■ Task statement ■
According to the passage on social contract theory, what ends did Hobbes envisage for the contract?

■ Provided text ■
Rousseau’s contract is in one sense anything but contractual. Postulated is a pact between a collectivity considered as a single moral person and each of its members taken individually. From this
it follows that of the two contracting parties it is only one—the individuals concerned—who could
be in breach of the agreement entered into. By an altogether different route we arrive therefore at
a conclusion that at one level is similar to that of Hobbes: the social contract gives “absolute power” to
the sovereign over his subjects. If this is so it is in part because Rousseau, unlike for example Locke,
did not view the foundational contract as a means of regulating the required balance between rights
bearing individuals and government or of securing the liberal functioning of institutions. For him, as
for Hobbes, the contract was constitutive of society itself. Where, however, Rousseau diverged from
Hobbes was in the ends envisaged. For Hobbes it was civil peace and commodious living, for Rousseau
it was ensuring that men could unite without giving up any of their liberty and the moral improvement
of the constituent parts of civil society.12
But even his seemingly anti-individualist idea of social contract has been interpreted by some of Rousseau’s followers as one in which the individual “will
remain sovereign, and the society will be legitimate, if, social power having been
given over to the whole, there is an identity of interests and of views between each
person and the community, between the sovereign as everyone and the sovereign
as individual.”13
In John Rawls’s account of the social justice the individualistic approach functions on the explanatory as well as on the moral and political levels. His intentions
in writing A Theory of Justice were
to present a conception of justice which generalises and carries to a higher level of abstraction the familiar theory of the social contract as found in Locke, Rousseau and Kant. […] The guiding idea is that
the principles of justice for the basic structure of society are the object of the original agreement. They
are principles that free and rational persons concerned to further their own interests would accept in
an initial position of equality and in defining the fundamental terms of society.14
For, as a rule, the individualists, or social atomists believe that the principle
of methodological individualism is to be employed not only in the explanation of
social phenomena, but that it has also to be adopted as a basis for any account of
the nature of social goods. For the atomists those goods are, ultimately, concatenations of individual goods. This tradition of thought, which includes thinkers like
Alexis de Tocqueville, John Stuart Mill, Wilhelm von Humboldt, Isaiah Berlin,
Karl Popper, has found its natural ally in yet another English defender of the liberal individualistic conception of society, Margaret Thatcher, known for her claim
that there is no such thing as society, there are only individuals.

■ Data for analysis ■
Relaxed point defects in ScTaN2 (P63/mmc)

Each is one defect in a periodic cell, named by the atoms that it adds and removes. Nearby atoms may have rearranged, and its site needn't be the most stable one. Unless it was free, the lattice is the bulk crystal's, which may come from another functional.

One interstitial N atom (N37Sc18Ta18), relaxed in r2SCAN with the lattice free:
73
Lattice="4.6194 8.0011 0 4.6194 -8.0011 0 0 0 -10.6024" pbc="T T T"
Sc 3.084 -5.329 -10.593
Sc 6.158 -5.329 -10.593
Sc 1.548 -2.669 -10.593
Sc 4.621 -2.668 -10.6
Sc 7.694 -2.669 -10.593
Sc 3.086 -0.007 -10.593
Sc 6.156 -0.007 -10.593
Sc 4.621 2.666 -10.577
N 4.621 -4.445 -9.283
N 3.082 -1.78 -9.283
N 6.16 -1.78 -9.283
N 1.533 0.883 -9.286
N 4.621 0.886 -9.277
N 7.709 0.883 -9.286
N 3.079 3.556 -9.277
N 6.163 3.556 -9.277
N 4.621 6.231 -9.286
Ta 3.082 -3.557 -7.961
Ta 6.16 -3.557 -7.961
Ta 4.621 -0.891 -7.961
Ta 3.077 1.775 -7.957
Ta 6.165 1.775 -7.957
Ta 4.621 4.448 -7.957
Ta 4.621 -6.234 -7.949
Ta 1.533 -0.885 -7.949
Ta 7.709 -0.885 -7.949
N 4.621 -4.435 -6.641
N 3.091 -1.785 -6.641
N 6.151 -1.785 -6.641
N 1.525 0.878 -6.615
N 4.621 0.898 -6.639
N 7.717 0.878 -6.615
N 3.09 3.55 -6.639
N 6.152 3.55 -6.639
N 4.621 6.241 -6.615
Sc 3.085 -5.323 -5.338
Sc 6.157 -5.323 -5.338
Sc 1.554 -2.671 -5.338
Sc 4.621 -2.668 -5.304
Sc 7.688 -2.671 -5.338
Sc 3.09 -0.01 -5.338
Sc 6.152 -0.01 -5.338
Sc 4.621 2.666 -5.314
Sc 0.002 -0.001 -5.103
N 4.621 -5.995 -4.074
N 1.74 -1.005 -4.074
N 7.502 -1.005 -4.074
N 3.088 -3.553 -3.987
N 6.154 -3.553 -3.987
N 4.621 -0.899 -3.987
N 3.098 1.787 -3.998
N 6.144 1.787 -3.998
N 4.621 4.424 -3.998
N 0.002 -0.001 -2.986
Ta 4.621 -4.417 -2.651
Ta 3.107 -1.794 -2.651
Ta 6.135 -1.794 -2.651
Ta 1.64 0.945 -2.664
Ta 7.602 0.945 -2.664
Ta 4.621 6.108 -2.664
Ta 4.621 0.894 -2.644
Ta 3.086 3.552 -2.644
Ta 6.156 3.552 -2.644
N 4.621 -6.147 -1.278
N 3.083 -3.556 -1.307
N 6.159 -3.556 -1.307
N 1.608 -0.929 -1.278
N 4.621 -0.892 -1.307
N 7.634 -0.929 -1.278
N 3.109 1.793 -1.281
N 6.133 1.793 -1.281
N 4.621 4.412 -1.281
Sc 0.002 -0.001 -0.042

Relaxed structures: Cu2O

Shear strain was applied to Cu2O between [001] and [110]. The strain is the decrease of the right angle between them, in hundredths of a radian. Only the atoms relaxed in the strained cells.

Cu2O (Pn-3m), +2.25% shear strain between [001] and [110], relaxed in PBEsol (Quantum ESPRESSO):
{"group": "C2/m", "cell": {"a": 5.976, "b": 5.976, "c": 4.226, "beta": 91.29}, "sites": [["Cu", "2a", 0, 0, 0], ["Cu", "2b", 0, 0.5, 0], ["Cu", "4f", 0.25, 0.25, 0.5], ["O", "4i", 0.2462, 0.5, 0.7499]]}

Cu2O (Pn-3m), +4.5% shear strain between [001] and [110], relaxed in PBEsol (Quantum ESPRESSO):
{"group": "C2/m", "cell": {"a": 5.977, "b": 5.976, "c": 4.227, "beta": 92.58}, "sites": [["Cu", "2a", 0, 0, 0], ["Cu", "2b", 0, 0.5, 0], ["Cu", "4f", 0.25, 0.25, 0.5], ["O", "4i", 0.2424, 0.5, 0.7496]]}

Cu2O (Pn-3m), +6.75% shear strain between [001] and [110], relaxed in PBEsol (Quantum ESPRESSO):
{"group": "C2/m", "cell": {"a": 5.979, "b": 5.976, "c": 4.228, "beta": 93.87}, "sites": [["Cu", "2a", 0, 0, 0], ["Cu", "2b", 0, 0.5, 0], ["Cu", "4f", 0.25, 0.25, 0.5], ["O", "4i", 0.2387, 0.5, 0.7492]]}

Relaxed structures: TaC

Films of TaC with (110) faces were cut to different thicknesses. Each has the bulk's composition, and bare surfaces. The in-plane lattice was held at the bulk's, and all atoms relaxed.

The (110) surface of TaC (F-43m), 11.8 Å film, relaxed in LDA (VASP):
14
Lattice="4.7721 0 0 0 3.3744 0 0 0 23.123" pbc="T T F"
C 2.364 1.687 6.443
Ta 3.402 0 6.718
C 0.059 0 8.155
Ta 1.292 1.687 8.182
Ta 3.602 0 9.839
C 2.417 1.687 9.924
C 4.765 0 11.561
Ta 1.172 1.687 11.561
C 2.417 1.687 13.199
Ta 3.602 0 13.284
Ta 1.292 1.687 14.941
C 0.059 0 14.968
Ta 3.402 0 16.405
C 2.364 1.687 16.68

Relaxed crystal structures

NaBiSeS (C2/m), relaxed in r2SCAN+rVV10:
{"group": "C2/m", "cell": {"a": 13.133, "b": 5.814, "c": 5.855, "beta": 116.08}, "sites": [["Na", "4i", 0.1322, 0, 0.3753], ["Bi", "4i", 0.3767, 0, 0.0984], ["Se", "4i", 0.1292, 0, 0.8692], ["S", "4i", 0.3813, 0, 0.6597]]}

AgBiOTe (P4/nmm), relaxed in r2SCAN+rVV10:
{"group": "P4/nmm", "origin": 2, "cell": {"a": 4.074, "c": 10.05}, "sites": [["Ag", "2a", 0.75, 0.25, 0], ["Bi", "2c", 0.25, 0.25, 0.3811], ["O", "2b", 0.75, 0.25, 0.5], ["Te", "2c", 0.25, 0.25, 0.796]]}

KBiO2 (C2/c), relaxed in r2SCAN+rVV10:
{"group": "C2/c", "cell": {"a": 7.795, "b": 7.75, "c": 6.571, "beta": 132.05}, "sites": [["K", "4e", 0, 0.1209, 0.25], ["Bi", "4e", 0, 0.6406, 0.25], ["O", "8f", 0.218, 0.184, 0.7771]]}

KAgBi2O4 (C2/m), relaxed in r2SCAN+rVV10:
{"group": "C2/m", "cell": {"a": 13.909, "b": 3.459, "c": 6.295, "beta": 95.37}, "sites": [["K", "2a", 0, 0, 0], ["Ag", "2d", 0, 0.5, 0.5], ["Bi", "4i", 0.2119, 0, 0.7647], ["O", "4i", 0.1903, 0, 0.0937], ["O", "4i", 0.3985, 0, 0.2445]]}

KAgBi2O4 (C2), relaxed in r2SCAN+rVV10:
{"group": "C2", "cell": {"a": 7.619, "b": 7.483, "c": 6.267, "beta": 131.36}, "sites": [["K", "2a", 0, 0.121, 0], ["Ag", "2b", 0, 0.8712, 0.5], ["Bi", "2a", 0, 0.6335, 0], ["Bi", "2b", 0, 0.3718, 0.5], ["O", "4c", 0.2188, 0.1891, 0.5229], ["O", "4c", 0.7918, 0.8208, 0.9977]]}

■ Written answer ■
Civil peace and commodious living.